■ **Task goal**
Every line of the entries below from the one containing "VCoSb & F-43m" to the one containing "[r2SCAN+rVV10] amorphous Si3N4", both ends included, must be written out exactly. No other line belongs in the answer.

[Stored data]
= Beginning of Section =

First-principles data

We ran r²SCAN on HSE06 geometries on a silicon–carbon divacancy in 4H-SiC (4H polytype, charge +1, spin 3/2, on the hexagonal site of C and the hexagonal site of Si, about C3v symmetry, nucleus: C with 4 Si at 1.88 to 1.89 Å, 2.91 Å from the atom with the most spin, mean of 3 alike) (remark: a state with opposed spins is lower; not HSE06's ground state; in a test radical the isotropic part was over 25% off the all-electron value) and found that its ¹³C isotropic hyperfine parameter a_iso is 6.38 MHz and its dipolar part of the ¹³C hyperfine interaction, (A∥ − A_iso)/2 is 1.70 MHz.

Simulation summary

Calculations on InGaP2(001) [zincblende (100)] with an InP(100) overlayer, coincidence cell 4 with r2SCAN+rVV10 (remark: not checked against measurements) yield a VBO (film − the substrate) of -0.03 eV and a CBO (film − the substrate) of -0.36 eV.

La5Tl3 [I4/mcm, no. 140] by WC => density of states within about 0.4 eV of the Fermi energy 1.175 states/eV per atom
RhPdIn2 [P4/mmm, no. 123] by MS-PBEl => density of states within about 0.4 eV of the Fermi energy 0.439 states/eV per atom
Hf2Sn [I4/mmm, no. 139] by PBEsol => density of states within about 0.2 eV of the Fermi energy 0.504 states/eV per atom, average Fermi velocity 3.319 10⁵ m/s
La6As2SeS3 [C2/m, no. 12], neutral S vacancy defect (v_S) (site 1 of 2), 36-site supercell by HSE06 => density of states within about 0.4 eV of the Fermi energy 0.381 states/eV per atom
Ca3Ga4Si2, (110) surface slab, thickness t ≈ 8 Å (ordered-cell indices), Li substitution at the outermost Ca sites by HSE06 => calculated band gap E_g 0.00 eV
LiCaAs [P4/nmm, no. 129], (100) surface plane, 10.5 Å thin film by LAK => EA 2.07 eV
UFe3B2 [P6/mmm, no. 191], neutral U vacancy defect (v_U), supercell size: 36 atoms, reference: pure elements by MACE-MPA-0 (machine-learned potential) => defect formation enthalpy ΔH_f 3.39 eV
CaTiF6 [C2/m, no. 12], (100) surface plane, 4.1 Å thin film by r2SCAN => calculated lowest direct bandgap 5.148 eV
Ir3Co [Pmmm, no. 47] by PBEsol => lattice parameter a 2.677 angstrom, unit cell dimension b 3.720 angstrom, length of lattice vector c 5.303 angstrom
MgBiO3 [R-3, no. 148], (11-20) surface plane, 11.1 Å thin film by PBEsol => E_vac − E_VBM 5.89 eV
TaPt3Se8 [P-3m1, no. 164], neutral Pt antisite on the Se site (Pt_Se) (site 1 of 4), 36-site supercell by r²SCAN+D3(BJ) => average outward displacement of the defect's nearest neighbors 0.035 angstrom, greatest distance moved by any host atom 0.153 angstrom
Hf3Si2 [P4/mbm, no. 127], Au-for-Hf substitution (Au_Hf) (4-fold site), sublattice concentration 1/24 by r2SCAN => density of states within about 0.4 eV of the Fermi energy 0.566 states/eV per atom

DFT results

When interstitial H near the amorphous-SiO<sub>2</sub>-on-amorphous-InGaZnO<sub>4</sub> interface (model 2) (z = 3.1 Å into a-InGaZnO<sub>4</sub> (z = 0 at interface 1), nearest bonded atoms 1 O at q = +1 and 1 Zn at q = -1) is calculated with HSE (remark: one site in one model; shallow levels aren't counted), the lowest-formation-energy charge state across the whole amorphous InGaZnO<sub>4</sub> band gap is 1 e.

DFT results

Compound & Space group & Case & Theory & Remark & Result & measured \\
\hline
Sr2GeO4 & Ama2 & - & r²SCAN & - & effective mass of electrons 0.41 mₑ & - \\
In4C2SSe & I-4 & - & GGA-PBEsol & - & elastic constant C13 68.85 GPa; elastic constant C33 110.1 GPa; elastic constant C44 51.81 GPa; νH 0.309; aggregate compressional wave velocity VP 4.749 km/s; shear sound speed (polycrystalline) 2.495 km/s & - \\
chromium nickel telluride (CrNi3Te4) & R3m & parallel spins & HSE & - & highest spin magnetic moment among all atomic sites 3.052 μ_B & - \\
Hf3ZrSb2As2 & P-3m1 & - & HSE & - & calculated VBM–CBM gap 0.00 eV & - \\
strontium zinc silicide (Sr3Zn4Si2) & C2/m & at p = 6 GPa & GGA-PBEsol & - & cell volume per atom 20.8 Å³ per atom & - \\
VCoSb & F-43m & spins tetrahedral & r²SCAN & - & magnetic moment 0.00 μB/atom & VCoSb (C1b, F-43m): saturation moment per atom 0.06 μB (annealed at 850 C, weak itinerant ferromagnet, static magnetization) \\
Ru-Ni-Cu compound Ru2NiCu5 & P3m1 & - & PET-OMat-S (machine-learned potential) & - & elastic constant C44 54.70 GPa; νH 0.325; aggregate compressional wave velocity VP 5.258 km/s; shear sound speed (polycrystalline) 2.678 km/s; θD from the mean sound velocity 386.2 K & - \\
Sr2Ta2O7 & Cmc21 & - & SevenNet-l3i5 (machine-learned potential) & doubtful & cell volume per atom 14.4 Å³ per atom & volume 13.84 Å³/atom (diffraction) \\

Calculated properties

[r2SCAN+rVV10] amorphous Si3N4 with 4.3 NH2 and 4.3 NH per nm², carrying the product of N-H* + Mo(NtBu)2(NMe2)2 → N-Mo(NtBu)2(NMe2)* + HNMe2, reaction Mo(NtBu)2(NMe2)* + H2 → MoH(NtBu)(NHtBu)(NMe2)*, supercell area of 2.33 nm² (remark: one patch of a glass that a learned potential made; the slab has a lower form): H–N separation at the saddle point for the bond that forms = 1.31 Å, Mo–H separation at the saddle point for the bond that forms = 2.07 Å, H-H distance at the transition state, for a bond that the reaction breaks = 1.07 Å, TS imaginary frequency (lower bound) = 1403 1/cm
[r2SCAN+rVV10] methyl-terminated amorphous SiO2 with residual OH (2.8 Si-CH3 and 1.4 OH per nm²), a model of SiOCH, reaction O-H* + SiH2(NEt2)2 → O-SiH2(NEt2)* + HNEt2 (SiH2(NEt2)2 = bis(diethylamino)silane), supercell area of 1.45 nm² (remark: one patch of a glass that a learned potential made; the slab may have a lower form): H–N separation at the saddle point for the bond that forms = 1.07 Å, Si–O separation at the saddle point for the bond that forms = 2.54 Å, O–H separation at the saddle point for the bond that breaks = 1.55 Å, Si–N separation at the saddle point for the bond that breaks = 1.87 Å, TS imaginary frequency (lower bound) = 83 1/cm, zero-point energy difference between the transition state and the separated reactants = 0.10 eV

= End of Section =

■ **Answer to the problem**
VCoSb & F-43m & spins tetrahedral & r²SCAN & - & magnetic moment 0.00 μB/atom & VCoSb (C1b, F-43m): saturation moment per atom 0.06 μB (annealed at 850 C, weak itinerant ferromagnet, static magnetization) \\
Ru-Ni-Cu compound Ru2NiCu5 & P3m1 & - & PET-OMat-S (machine-learned potential) & - & elastic constant C44 54.70 GPa; νH 0.325; aggregate compressional wave velocity VP 5.258 km/s; shear sound speed (polycrystalline) 2.678 km/s; θD from the mean sound velocity 386.2 K & - \\
Sr2Ta2O7 & Cmc21 & - & SevenNet-l3i5 (machine-learned potential) & doubtful & cell volume per atom 14.4 Å³ per atom & volume 13.84 Å³/atom (diffraction) \\

Calculated properties

[r2SCAN+rVV10] amorphous Si3N4 with 4.3 NH2 and 4.3 NH per nm², carrying the product of N-H* + Mo(NtBu)2(NMe2)2 → N-Mo(NtBu)2(NMe2)* + HNMe2, reaction Mo(NtBu)2(NMe2)* + H2 → MoH(NtBu)(NHtBu)(NMe2)*, supercell area of 2.33 nm² (remark: one patch of a glass that a learned potential made; the slab has a lower form): H–N separation at the saddle point for the bond that forms = 1.31 Å, Mo–H separation at the saddle point for the bond that forms = 2.07 Å, H-H distance at the transition state, for a bond that the reaction breaks = 1.07 Å, TS imaginary frequency (lower bound) = 1403 1/cm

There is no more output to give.